Dougan pleaded not guilty. At trial, the prosecution called bartender James Washington, who testified that he saw “a scuffle and then Deirdre threw a haymaker that flattened Penelope.” Under cross-examination, however, Washington admitted that because of the crowd at Bleachers that night, he did not see or hear what happened between Dougan and Pilsbury until a couple of seconds before the punch.
After the completion of the state’s case, Dougan’s attorney offered a defense of self-defense. Dougan testified that she and Pilsbury had been arguing over whether the Capital City Crocodiles should fire their head coach when, according to Dougan, Pilsbury
deliberately spilled her beer on my shoes. I said “hey, whadidya do that for?” She said “piss off.” So I got right up in her face and told her to piss off. She shoved me, so I shoved her back. Then she reaches into her waistband and I see she has a gun. So I decked her.Dougan’s attorney also called Stephen Jefferson as a witness, who testified to the same version of events as Dougan. No additional evidence was offered to corroborate that Pilsbury was armed, but Myrontana law allows any adult not on probation or parole to carry a gun in any place of public accommodation.
Under Myrontana law, a defendant in a criminal case who raises a defense of self-defense has the burden of proving that defense by a preponderance of the evidence. The jury was instructed accordingly and found Dougan guilty as charged. Judge Judith Joplin, who presided over the trial, sentenced Dougan to the maximum of ten years in prison. In so doing, Judge Joplin stated: “You are not a very ladylike person. Maybe now you’ll learn your lesson and start behaving more appropriately.”
On appeal to the Myrontana appellate division, Dougan’s attorney argued that Judge Joplin’s comments at sentencing reflected gender bias in violation of the Equal Protection Clause. The appellate division held that the comments were improper but that “any error was harmless in light of the overwhelming evidence and the gravity of the offense.”
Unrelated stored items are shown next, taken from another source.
Estimates, from a fitted model

For each compound: ML-estimated hardness [gigapascals]; ML-estimated Young's modulus [GPa]
Bi2 Ca2 S3 Te2 = 1.04, 55
B4 Ce1 Mo1 = 21.0, 363
GeAsAu = 4.86, 81
Ti₀.₄₉Hf₀.₅₁C = 27.4, 444
La1 Pd1 Si1 = 4.77, 90
ScLu6Ge6 = 4.97, 138
Cs1 Ni1 O3 = 3.32, 40.3
ErAu₃.₉₆Al₀.₀₄ = 2.21, 94
Pt₀.₉₄S₀.₀₆ = 1.17, 148
B2 Fe2 Sm1 = 8.5, 206
Eu1 Ga1 Na1 S3 = 2.14, 51
YNbPd2Ge2 = 6.3, 169
C4 Ga4 Ge1 = 9.2, 207
Ce1 Co3 Si1 = 7.3, 145
C6 Ge1 Ti5 W1 Zr1 = 14.7, 362
Co1 Te3 Tl4 = 0.93, 28.0
WSO5 = 3.62, 48.9
Ir1 Pd1 = 1.21, 311
Ge4 La1 = 2.47, 94
C4 Hf1 Mo1 Ti1 Zr1 = 23.7, 429
Bi1.37Sb0.55Pt0.9Ni0.1 = 4.74, 105
trititanium tetranitride (Fd-3m) = 17.3, 364
Ge31Mo17 = 6.9, 302
Ti0.86Zr0.14 = 2.34, 112
Pt₀.₅₉₄Sr₀.₃₉₆Pd₀.₀₈Se₂ = 1.80, 49.3
Al10CuPb9 = 1.96, 58
Ta0.98Re0.02 = 1.56, 190
Mn1 Ni1 Pt1 Rh1 = 2.53, 226
O4 Si1 Sn1 = 11.9, 195
C2 Ge1 Mo2 Ti1 = 5.1, 299
Si1 W1 = 12.4, 372
Cd1 Ge1 Sr1 = 2.39, 74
{"formula": "Li14Hf8ZnF48", "sg": "P21/c", "xc": "ML-PBE0", "static relative permittivity": 8}
{"formula": "RbCN", "sg": "Pmmn", "xc": "ML-r²SCAN", "static relative permittivity": 4.8}
{"formula": "Bi₆CrO₁₂", "sg": "P2₁", "xc": "ML-r2SCANh", "static relative permittivity": 29}
{"formula": "Pb₂CeCrO₆", "sg": "P2₁/c", "xc": "ML-r2SCAN+U and HSE06", "static relative permittivity": 55}
{"formula": "Ca₃MgBe₄Ge₄O₁₆", "sg": "Cmcm", "xc": "ML-r²SCAN", "static relative permittivity": 9}
{"formula": "SrCe₂ZnN₄", "sg": "Cmcm", "xc": "ML-r²SCAN", "static relative permittivity": 39}
{"formula": "Mg3NbO4", "sg": "I-43m", "xc": "ML-r²SCAN", "static relative permittivity": 13}
{"formula": "zinc fluoride (ZnF₂)", "sg": "Fm-3m", "xc": "ML-r²SCAN", "static relative permittivity": 10}
{"formula": "ordered In₀.₅Ga₀.₅Se₀.₅S₀.₅", "sg": "P-3m1", "xc": "ML-r2SCAN+D4", "static relative permittivity": 9}
{"formula": "Lu(SO₄)(OH)", "sg": "P2₁/c", "xc": "ML-r²SCAN", "static relative permittivity": 8}
{"formula": "Cs₃IO₅", "sg": "Aea2", "xc": "ML-r2SCANh", "static relative permittivity": 8}
{"formula": "Ba₂NdZn₂TaO₈", "sg": "P4/mmm", "xc": "ML-r²SCAN", "static relative permittivity": 52}
{"formula": "ordered Ba₀.₅Sr₀.₅SnF₄", "sg": "P-1", "xc": "ML-r2SCAN and r2SCAN+rVV10", "static relative permittivity": 14}
{"formula": "PbLuCuS₃", "sg": "P4₂/mbc", "xc": "ML-r2SCAN and r2SCAN+rVV10", "static relative permittivity": 37}
{"formula": "Cu₂MnSnO₄", "sg": "P2₁", "xc": "ML-HSE06", "static relative permittivity": 10}
{"formula": "Pb₅ZrSi₄O₁₅", "sg": "Cmm2", "xc": "ML-r²SCAN", "static relative permittivity": 22}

Values estimated by a neural network for materials that may not exist (not calculations).

- ScNi2 on GaN(000-1): ML-r2SCAN meta-GGA interfacial energy 0.57 J/m2
- MoNi3/AlAs (001) stack: ML-r2SCAN meta-GGA interfacial energy 0.96 J/m2
- Y2Au/GaP (001) stack: ML-r2SCAN meta-GGA interfacial energy -1.36 J/m2
- AuIn2/4H-SiC (000-1) stack: ML-r2SCAN meta-GGA interfacial energy 1.90 J/m2
- Sc3Si5 on ZnO(0001): ML-r2SCAN meta-GGA interfacial energy -4.64 J/m2
- CaGe2 on c-BN(001): ML-r2SCAN meta-GGA interfacial energy 3.38 J/m2
- Zr2Ga/InP (001) stack: ML-r2SCAN meta-GGA interfacial energy -0.79 J/m2
- AgZn/AlP (001) stack: ML-r2SCAN meta-GGA interfacial energy 0.91 J/m2
- NbO/InAs (001) stack: ML-r2SCAN meta-GGA interfacial energy -0.25 J/m2
- WSi2/β-Ga2O3 (-201) stack: ML-r2SCAN meta-GGA interfacial energy 0.25 J/m2
- Fe3Si/ZnO (000-1) stack: ML-r2SCAN meta-GGA interfacial energy 1.15 J/m2
- Pd3P on AlSb(001): ML-r2SCAN meta-GGA interfacial energy -0.04 J/m2
- TiSe on ZnO(0001): ML-r2SCAN meta-GGA interfacial energy -2.82 J/m2
- Nb3Rh on ZnTe(001): ML-r2SCAN meta-GGA interfacial energy 0.97 J/m2
- NbCr2/AlGaN2 (10-10) stack: ML-r2SCAN meta-GGA interfacial energy 1.40 J/m2
- Fe/InAlP2 (110) stack: ML-r2SCAN meta-GGA interfacial energy 3.37 J/m2
- InBi on ZnS(001): ML-r2SCAN meta-GGA interfacial energy 0.52 J/m2
- SrGe/ZnO (0001) stack: ML-r2SCAN meta-GGA interfacial energy -1.45 J/m2
- ZrRuSi/6H-SiC (000-1) stack: ML-r2SCAN meta-GGA interfacial energy 1.71 J/m2
- NbB2/CdS (10-10) stack: ML-r2SCAN meta-GGA interfacial energy 0.74 J/m2
- ScB2/β-Ga2O3 (100) stack: ML-r2SCAN meta-GGA interfacial energy -2.39 J/m2
- Ti5Ge3/diamond (001) stack: ML-r2SCAN meta-GGA interfacial energy 3.43 J/m2
- ScGa2/BeTe (110) stack: ML-r2SCAN meta-GGA interfacial energy 0.30 J/m2
- HfGe on InP(110): ML-r2SCAN meta-GGA interfacial energy 0.49 J/m2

Within ML-r²SCAN, Nd3Ga5O12 in Ia-3d (remark: without LO-TO splitting) is found to have a highest phonon wavenumber at q = 0 (without LO–TO splitting) of 722 1/cm. tetragonal ordered LaSr0.5Ca0.5AsO in #115 was studied in ML-r²SCAN, where its B0 equals 63 GPa. amorphous SiO2/Ta2O5-doped TiO2 (10.3 mol% SiO2 and 2.6 mol% Ta2O5) was studied in ML-r²SCAN (remark: a learned potential made the glass), where its static relative permittivity equals 25.4. HfRh on top of AlGaSb2(001) was studied in ML-r2SCAN with HSE06 band edges (remark: this method failed a lab check), where its n-SBH equals 0.42 eV. Within ML-r²SCAN, In and Yb on each other's sites in YbIn3 in Pm-3m (charge: 0) is found to have an E_f (close antisite pair) of 2.25 eV. Within ML-r2SCAN+rVV10 with HSE06 band edges, Ca(001) on a ScN(001) (rock salt structure) substrate is found to have an n-SBH of -0.58 eV. Within ML-r2SCAN+rVV10, palmierite-type Ba3V2O8(0001) grown on monoclinic LaNbO4(010) (remark: this method failed a lab check) is found to have an interface separation energy of 0.72 J m-2. Within ML-r²SCAN, a (101)-oriented surface of tetragonal Ca3Gd2O7 in #139 is found to have a γ_surf of 0.70 J m-2. Within ML-r2SCAN+rVV10 with HSE06 band edges, antiferroelectric PbZrO3(001) with an orthorhombic PtGe(101) overlayer (remark: this method failed a lab check) is found to have an n-SBH of 1.24 eV. A neutral Hf vacancy in Hf2GeO2 in P-1 (Hf-rich) was studied in ML-r²SCAN, where its defect formation energy equals 3.59 eV. Within ML-PBEsol + SOC, hexagonal Cs2PtGe3 in #189 is found to have a room-temperature resistivity of 58 μΩ·cm. Within ML-r²SCAN, hexagonal Ni3GeTe2 in #194 is found to have a room-temperature resistivity of 29.2 μΩ·cm. Within ML-r²SCAN, amorphous Y0.34Al0.33Si0.33O1.01N0.43 (remark: a learned potential made the glass) is found to have a ΔEf of -2.69 eV atom⁻¹. Within ML-r2SCAN+rVV10 with HSE06 band edges, the tetragonal BaO2(110)/tetragonal AgLaOS(102) heterojunction is found to have a ΔEv (BaO2 relative to AgLaOS) of -0.96 eV. K2TePd3S6Br12 in C2/m was studied in ML-r2SCAN+rVV10, where its formation energy per atom equals -0.60 eV atom⁻¹. The (010) surface of CuPtO2 in Pmna was studied in ML-r²SCAN, where its γ_surf equals 1.40 J m-2. monoclinic La6SnP2Se3 in #12 was studied in ML-r2SCAN+rVV10, where its ħω_p equals 3.14 eV. Within ML-r²SCAN, orthorhombic Ti3V5N10 in #63 is found to have a formation energy per atom of -1.36 eV atom⁻¹. Within ML-r²SCAN, hexagonal ZrPd2Zn3 in #191 is found to have a formation energy per atom of -0.50 eV atom⁻¹. Vacancy-mediated Y self-diffusion in rhombohedral Y2MgP in #166 (path: the easiest) was studied in ML-r2SCAN on a learned potential's paths, where its migration energy barrier equals 1.23 eV. Within ML-r²SCAN, Au3Cu on top of CdZnTe2(001) is found to have an interface energy of 0.63 J m-2. Within ML-r²SCAN, tetragonal HgBeTe2 in #122 is found to have an effective mass of a hole (m*h) of 0.47 m0. The (213) surface of Li6Hf2O7 in C2/c was studied in ML-r²SCAN, where its γ_surf equals 0.97 J m-2. Within ML-r²SCAN, orthorhombic Nb2Si3As in #51 is found to have a formation energy per atom of -0.52 eV atom⁻¹.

After the appellate division ruled, the US Supreme Court handed down Clermont v. New York, in which it overruled Martin v. Ohio, 480 U.S. 228 (1987).* Under Martin, a state may place the burden of proving self-defense on a defendant in a criminal case without violating the Constitution. In Clermont, Justice Gorsuch wrote for the Court that, “in light of our recognition in Heller and McDonald that the Second Amendment codifies the right to self-defense, Martin can no longer stand. A defendant who introduces prima facie evidence of self-defense, with or without a firearm, can only be convicted of a crime if the government proves the absence of self-defense beyond a reasonable doubt.”
Based on the holding in Clermont, Dougan’s attorney filed a motion for reconsideration with the appellate division. The court denied the motion. In its entirety, the court’s order stated: “Defendant failed to object to the allocation of the burden of proof before or during trial. The objection is therefore waived.”
Dougan’s attorney then sought discretionary review in the Myrontana Supreme Court. That review was denied without explanation.
You are an attorney at Blume, Johnson & Weyble, which represents Dougan, who is currently incarcerated in the state penitentiary. She wishes to challenge her conviction and sentence by bringing a habeas corpus petition in federal district court, raising the equal protection and Clermont issues. Write a memo evaluating the likelihood of success, paying particular attention to the procedural obstacles that might stand in the way.